Leader of the group: Gurprit Singh, PhD

We are working at the frontiers of sampling, human perception and Monte Carlo rendering. In rendering, Quasi-Monte Carlo (QMC) samplers like Halton and Sobol have shown superior error convergence rate compared to Monte Carlo samplers. Although QMC samplers would result in lower error magnitude, the perception of error (as noise) on rendered images can still be visually displeasing. We are developing theoretical models that bridges the gap between the human visual system and Monte Carlo rendering. We are developing samplers that not only reduce the error magnitude but can give perceptually pleasing error distribution especially at smaller sample count. This research is introducing human perception as an important pillar to Monte Carlo rendering.

Another aspect where sample correlations are far important is in the placement of objects in nature. Various editing tools are developed over the decade that tries to mimic the natural order of things, e.g., the placement of trees and flowers. However, this requires capturing both the local and global correlations for both stationary and non-stationary distributions. Over the past few years, several neural network architectures have been developed to capture these correlations. However, these pipelines are mostly restricted to pixelated data. Our goals extend beyond pixels and deal with data in continuous space.
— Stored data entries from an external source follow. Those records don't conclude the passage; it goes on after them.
Crystal & Method & Remark & Unrelaxed W$_{sep}$ [J/m²] \\
\hline
HfSiO$_4$ covered by Os$_3$Sr & ML-DFT (r2SCAN) & a learned potential made the glass & 1.71 \\
largely disordered TaZr on amorphous Al2O3 & ML-DFT (r2SCAN) & a learned potential made the glass & 4.02 \\
Al$_2$O$_3$ covered by Mo$_3$Ni & ML-DFT (r2SCAN) & a learned potential made the glass & 2.10 \\
HfO$_2$ covered by Ni$_3$Pt, with 2 O/nm² at the interface & ML-DFT (r2SCAN) & a learned potential made the glass & 2.26 \\
largely disordered Al3Pb on amorphous ZrO2 & ML-DFT (r2SCAN) & a learned potential made the glass & 1.67 \\
HfO$_2$ covered by Zn$_3$Sb, with 2 O/nm² at the interface & ML-DFT (r2SCAN) & a learned potential made the glass & 1.89 \\
HfSiO$_4$ covered by SrZr & ML-DFT (r2SCAN) & a learned potential made the glass & 2.53 \\
Al$_2$O$_3$ covered by crystalline V$_3$Pb & ML-DFT (r2SCAN) & a learned potential made the glass & 1.62 \\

# Output of a DFT surrogate

| Compound | Theory | Remark | Result |
|---|---|---|---|
| amorphous Si69Ti31 oxide | ML-DFT (r2SCAN) | a learned potential made the glass | estimated gap with tail states 3.50 eV |
| amorphous Se52Y41Al7 oxynitride with 23% N | ML-DFT (r2SCAN) | a learned potential made the glass | estimated gap with tail states 2.71 eV |
| amorphous As72S18Te10 | ML-r²SCAN+D3 | a learned potential made the glass | estimated gap without tail states 1.33 eV |
| glassy Si0.64Sr0.18La0.18Ox | ML-DFT (r2SCAN) | a learned potential made the glass | estimated gap with tail states 4.47 eV |
| glassy tellurium oxynitride (TeO1.854N0.098) | ML-DFT (r2SCAN) | a learned potential made the glass | estimated gap with tail states 2.15 eV |
| glassy Se0.49As0.28S0.18Ge0.05 | ML-hybrid DFT (HSE06) | a learned potential made the glass | estimated gap without tail states 2.38 eV |
| glassy La0.37Y0.37Si0.26Ox | ML-hybrid DFT (HSE06) | a learned potential made the glass | estimated gap with tail states 5.33 eV |
| amorphous Si58Sc42 oxynitride with 28% N | ML-DFT (r2SCAN) | a learned potential made the glass | estimated gap with tail states 3.23 eV |
| glassy Se0.77As0.12Sb0.11 | ML-hybrid DFT (HSE06) | a learned potential made the glass | estimated gap without tail states 1.82 eV |
| glassy Ge0.32Te0.32P0.18Se0.18 | ML-hybrid DFT (HSE06) | a learned potential made the glass | estimated gap without tail states 1.43 eV |
| glassy Se0.92Si0.08 | ML-hybrid DFT (HSE06) | a learned potential made the glass | estimated gap without tail states 2.33 eV |
| glassy Al0.48Mg0.29Ta0.23Ox | ML-DFT (r2SCAN) | a learned potential made the glass | estimated gap with tail states 4.01 eV |
| amorphous As15Ge15S67Te3 | ML-r²SCAN+D3 | a learned potential made the glass | estimated gap without tail states 2.19 eV |
| amorphous Ge22Te78 | ML-hybrid DFT (HSE06) | a learned potential made the glass | estimated gap without tail states 1.24 eV |
| glassy Mg0.6Hf0.33Si0.07Ox | ML-DFT (r2SCAN) | a learned potential made the glass | estimated gap with tail states 4.01 eV |
| glassy Ga0.51Si0.28Sb0.21 | ML-r²SCAN+D3 | a learned potential made the glass | estimated gap without tail states 1.47 eV |
| glassy silicon tantalum lanthanum oxynitride (Si0.46Ta0.36La0.18O1.546N0.363) | ML-hybrid DFT (HSE06) | a learned potential made the glass | estimated gap with tail states 3.99 eV |
| amorphous Al64Si26Ti10 oxide | ML-hybrid DFT (HSE06) | a learned potential made the glass | estimated gap with tail states 4.52 eV |
| amorphous Al59La21Sc20 oxynitride with 33% N | ML-DFT (r2SCAN) | a learned potential made the glass | estimated gap with tail states 2.88 eV |
| glassy Y0.52Si0.4Al0.08Ox | ML-hybrid DFT (HSE06) | a learned potential made the glass | estimated gap with tail states 5.60 eV |
| glassy silicon magnesium strontium oxynitride (Si0.51Mg0.25Sr0.24O1.043N0.311) | ML-DFT (r2SCAN) | a learned potential made the glass | estimated gap with tail states 3.31 eV |
| glassy Sr0.51Al0.28Si0.21Ox | ML-DFT (r2SCAN) | a learned potential made the glass | estimated gap with tail states 3.88 eV |
| glassy Te0.56As0.37S0.07 | ML-r²SCAN+D3 | a learned potential made the glass | estimated gap without tail states 1.03 eV |
| glassy silicon aluminum scandium oxynitride (Si0.72Al0.24Sc0.04O0.949N0.607) | ML-hybrid DFT (HSE06) | a learned potential made the glass | estimated gap with tail states 4.28 eV |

Our group is also developing modern neural network pipelines for both forward and inverse rendering problems. Since sampling is at the heart of computing, we are also expanding towards improving the fundamentals of neural networks by investigating samplers that can help reduce the generalization error. We hope that our research would not remain limited to computer graphics and vision but may also benefit other branches of computing by establishing a coherent exchange of knowledge.